Work required —
According to the article about the Intel 320 SSD line, what is the job title of Pete Hazen at Intel?

Page extract Start Marker

Intel 320 SSD: lower prices, higher capacity, better security

Posted 29 March 2011 08:00 CEST by wconeybeer

Intel started off this week by announcing a fresh new “third-generation” line of Solid State Drives with lower price points, higher capacities, and improved security and performance over the company’s prior offerings.

The Intel SSD 320 line, aimed at both consumer and enterprise customers, is reported by company officials to cost up to 30 percent less than 2nd generation drives while providing users who upgrade from an HDD with a performance boost of up 66 percent in regards to overall system response speeds.

“Intel designed new quality and reliability features into our SSDs to take advantage of the latest 25nm silicon, so we could deliver cost advantages to our customers,” said Intel marketing director Pete Hazen. “Intel’s third generation of SSDs adds enhanced data security features, power-loss management and innovative data redundancy features to once again advance SSD technology. Whether it’s a consumer or corporate IT looking to upgrade from a hard disk drive, or an enterprise seeking to deploy SSDs in their data centers, the new Intel SSD 320 Series will continue to build on our reputation of high quality and dependability over the life of the SSD.”

Page extract End Marker
Supplied data Start Marker

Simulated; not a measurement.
{"material": "amorphous Zr₀.₈Sr₀.₂O₁.₁N₀.₄₇ on GaN", "family": "amorphous insulators on GaN and silicon carbide", "design": {"channel": "GaN", "host": "Zr", "guest": "Sr", "share": 0.2, "nitrogen": 0.3}, "what": "one periodic stack of amorphous Zr₀.₈Sr₀.₂O₁.₁N₀.₄₇ and GaN(0001), with two interfaces", "formula": "Ga120Sr8Zr34H18N142O52", "method": "Quenched from the melt with the learned potential PET-MAD, and partly relaxed in r²SCAN with the channel's inner planes held. The barriers use this stack's line-up, HSE06 edges for the channel, and dielectric-dependent PBE0 edges for the vibrating glass. The channel is two mirrored halves, whose backs are capped with hydrogen and face each other across a gap.", "check_against_measurements": {"summary": "Barriers for holes were compared with 18 photoemission values from three groups, mostly of simple oxides on GaN. A change of insulator within one group's values was 0.63 eV off, against 1.03 eV for predicting no change, but among the metal oxides alone it was hardly better than predicting no change. Barriers for electrons failed the same check (1.6 eV off, no better than no change), and oxynitrides, the interface's own dipole and the other properties are unchecked.", "properties": {"barrier for holes": {"bar": "missed, with an error in a change of 0.63 eV, where 0.5 was allowed and predicting no change gives 1.03", "least_change_taken_as_resolved": "0.65 eV"}}, "failed": {"barrier for electrons": "an error in a change of 1.63 eV, against a bar of 0.50 and 1.60 for predicting no change"}}, "known_limit": "Against 12 measured cases on GaN and SiC, ten of this method's conduction edges were within about 0.8 eV, as often high as low. MgO's was about 3 eV too low, and that of an oxide of Al and Ti 1.5 eV too high. So a change in the barrier for electrons between insulators was no better than predicting none.", "caveats": ["By our own rule, a cell is partly crystallised if its cations' strongest Bragg peak is over half a perfect crystal's. Glassy ones have 0.15 to 0.4 of it, and some lie between.", "The hybrid's gaps of these glasses can miss those of real films by about 2 eV either way. Silica's is 9.9 eV against a measured 8.9 (Afanas'ev and Stesmans, 2000), and MgO's barriers on GaN are 2.3 eV for holes and 0.1 for electrons, against a measured 1.2 and 2.8 (Supardan and colleagues, 2019)."], "against_photoemission": "This very pair wasn't compared. In the check's ZrO₂ on GaN, the insulator's conduction edge over the channel's valence edge is 0.32 eV below one group's measured value, and the barrier for holes is 0.75 eV above one group's measured value. Nitrogen moves the valence edge, and this design may miss by another amount.", "quench_ps": 13.8, "partly_crystallised": false, "strongest_bragg_peak_of_the_cations": 0.341, "barriers_ev": {"electrons": 1.095, "holes": -0.242}, "r2scan_gap_at_one_k_point_ev": 1.411, "largest_force_left_ev_angstrom": 0.062, "structure_from_learned_potential": {"lattice_angstrom": [[9.567, 5.524, 0.0], [-9.567, 5.524, 0.0], [0.0, 0.0, 47.405]], "sites_fractional": [["Ga", 0.0037, 0.4988, 0.5926], ["Ga", 0.166, 0.8328, 0.5911], ["Ga", 0.0011, 0.0045, 0.5914], ["Ga", 0.1649, 0.3316, 0.5903], ["Ga", 0.3353, 0.6688, 0.5929], ["Ga", 0.3326, 0.1642, 0.5925], ["Ga", 0.4975, 0.4973, 0.5839], ["Ga", 0.6643, 0.8352, 0.5928], ["Ga", 0.496, 0.9959, 0.5926], ["Ga", 0.667, 0.3329, 0.5946], ["Ga", 0.8326, 0.6636, 0.5842], ["Ga", 0.8292, 0.1615, 0.5952], ["N", 0.1676, 0.6662, 0.5789], ["N", 0.3304, 0.9997, 0.5779], ["N", 0.1692, 0.1674, 0.5778], ["N", 0.3324, 0.5009, 0.5776], ["N", 0.4985, 0.8311, 0.5779], ["N", 0.4993, 0.3307, 0.5785], ["N", 0.6657, 0.6658, 0.578], ["N", 0.8325, 0.9989, 0.5783], ["N", 0.6636, 0.1646, 0.5795], ["N", 0.8372, 0.499, 0.5779], ["N", 0.9979, 0.8345, 0.5781], ["N", 0.9969, 0.33, 0.5787], ["Ga", 0.1667, 0.6663, 0.5374], ["Ga", 0.3339, 0.0003, 0.5371], ["Ga", 0.1675, 0.1668, 0.5368], ["Ga", 0.3311, 0.5005, 0.536], ["Ga", 0.4996, 0.8335, 0.5372], ["Ga", 0.5001, 0.3303, 0.5366], ["Ga", 0.6667, 0.6688, 0.5354], ["Ga", 0.8333, 0.001, 0.5375], ["Ga", 0.6666, 0.1656, 0.5382], ["Ga", 0.8339, 0.4973, 0.5364], ["Ga", 0.0019, 0.8357, 0.5361], ["Ga", 0.9982, 0.3319, 0.5375], ["N", 0.0, 0.5, 0.5236], ["N", 0.1667, 0.8333, 0.5236], ["N", 0.0, 0.0, 0.5236], ["N", 0.1667, 0.3333, 0.5236], ["N", 0.3333, 0.6667, 0.5236], ["N", 0.3333, 0.1667, 0.5236], ["N", 0.5, 0.5, 0.5236], ["N", 0.6667, 0.8333, 0.5236], ["N", 0.5, 0.0, 0.5236], ["N", 0.6667, 0.3333, 0.5236], ["N", 0.8333, 0.6667, 0.5236], ["N", 0.8333, 0.1667, 0.5236], ["Ga", 0.0, 0.5, 0.4823], ["Ga", 0.1667, 0.8333, 0.4823], ["Ga", 0.0, 0.0, 0.4823], ["Ga", 0.1667, 0.3333, 0.4823], ["Ga", 0.3333, 0.6667, 0.4823], ["Ga", 0.3333, 0.1667, 0.4823], ["Ga", 0.5, 0.5, 0.4823], ["Ga", 0.6667, 0.8333, 0.4823], ["Ga", 0.5, 0.0, 0.4823], ["Ga", 0.6667, 0.3333, 0.4823], ["Ga", 0.8333, 0.6667, 0.4823], ["Ga", 0.8333, 0.1667, 0.4823], ["N", 0.1667, 0.6667, 0.4688], ["N", 0.3333, 1.0, 0.4688], ["N", 0.1667, 0.1667, 0.4688], ["N", 0.3333, 0.5, 0.4688], ["N", 0.5, 0.8333, 0.4688], ["N", 0.5, 0.3333, 0.4688], ["N", 0.6667, 0.6667, 0.4688], ["N", 0.8333, 1.0, 0.4688], ["N", 0.6667, 0.1667, 0.4688], ["N", 0.8333, 0.5, 0.4688], ["N", 0.0, 0.8333, 0.4688], ["N", 1.0, 0.3333, 0.4688], ["Ga", 0.1667, 0.6667, 0.4275], ["Ga", 0.3333, 1.0, 0.4275], ["Ga", 0.1667, 0.1667, 0.4275], ["Ga", 0.3333, 0.5, 0.4275], ["Ga", 0.5, 0.8333, 0.4275], ["Ga", 0.5, 0.3333, 0.4275], ["Ga", 0.6667, 0.6667, 0.4275], ["Ga", 0.8333, 1.0, 0.4275], ["Ga", 0.6667, 0.1667, 0.4275], ["Ga", 0.8333, 0.5, 0.4275], ["Ga", 0.0, 0.8333, 0.4275], ["Ga", 1.0, 0.3333, 0.4275], ["N", 0.0, 0.5, 0.414], ["N", 0.1667, 0.8333, 0.414], ["N", 0.0, 0.0, 0.414], ["N", 0.1667, 0.3333, 0.414], ["N", 0.3333, 0.6667, 0.414], ["N", 0.3333, 0.1667, 0.414], ["N", 0.5, 0.5, 0.414], ["N", 0.6667, 0.8333, 0.414], ["N", 0.5, 0.0, 0.414], ["N", 0.6667, 0.3333, 0.414], ["N", 0.8333, 0.6667, 0.414], ["N", 0.8333, 0.1667, 0.414], ["Ga", 0.0, 0.5, 0.3727], ["Ga", 0.1667, 0.8333, 0.3727], ["Ga", 0.0, 0.0, 0.3727], ["Ga", 0.1667, 0.3333, 0.3727], ["Ga", 0.3333, 0.6667, 0.3727], ["Ga", 0.3333, 0.1667, 0.3727], ["Ga", 0.5, 0.5, 0.3727], ["Ga", 0.6667, 0.8333, 0.3727], ["Ga", 0.5, 0.0, 0.3727], ["Ga", 0.6667, 0.3333, 0.3727], ["Ga", 0.8333, 0.6667, 0.3727], ["Ga", 0.8333, 0.1667, 0.3727], ["N", 0.1667, 0.6667, 0.3592], ["N", 0.3333, 1.0, 0.3592], ["N", 0.1667, 0.1667, 0.3592], ["N", 0.3333, 0.5, 0.3592], ["N", 0.5, 0.8333, 0.3592], ["N", 0.5, 0.3333, 0.3592], ["N", 0.6667, 0.6667, 0.3592], ["N", 0.8333, 1.0, 0.3592], ["N", 0.6667, 0.1667, 0.3592], ["N", 0.8333, 0.5, 0.3592], ["N",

Supplied data End Marker

Response —
Marketing director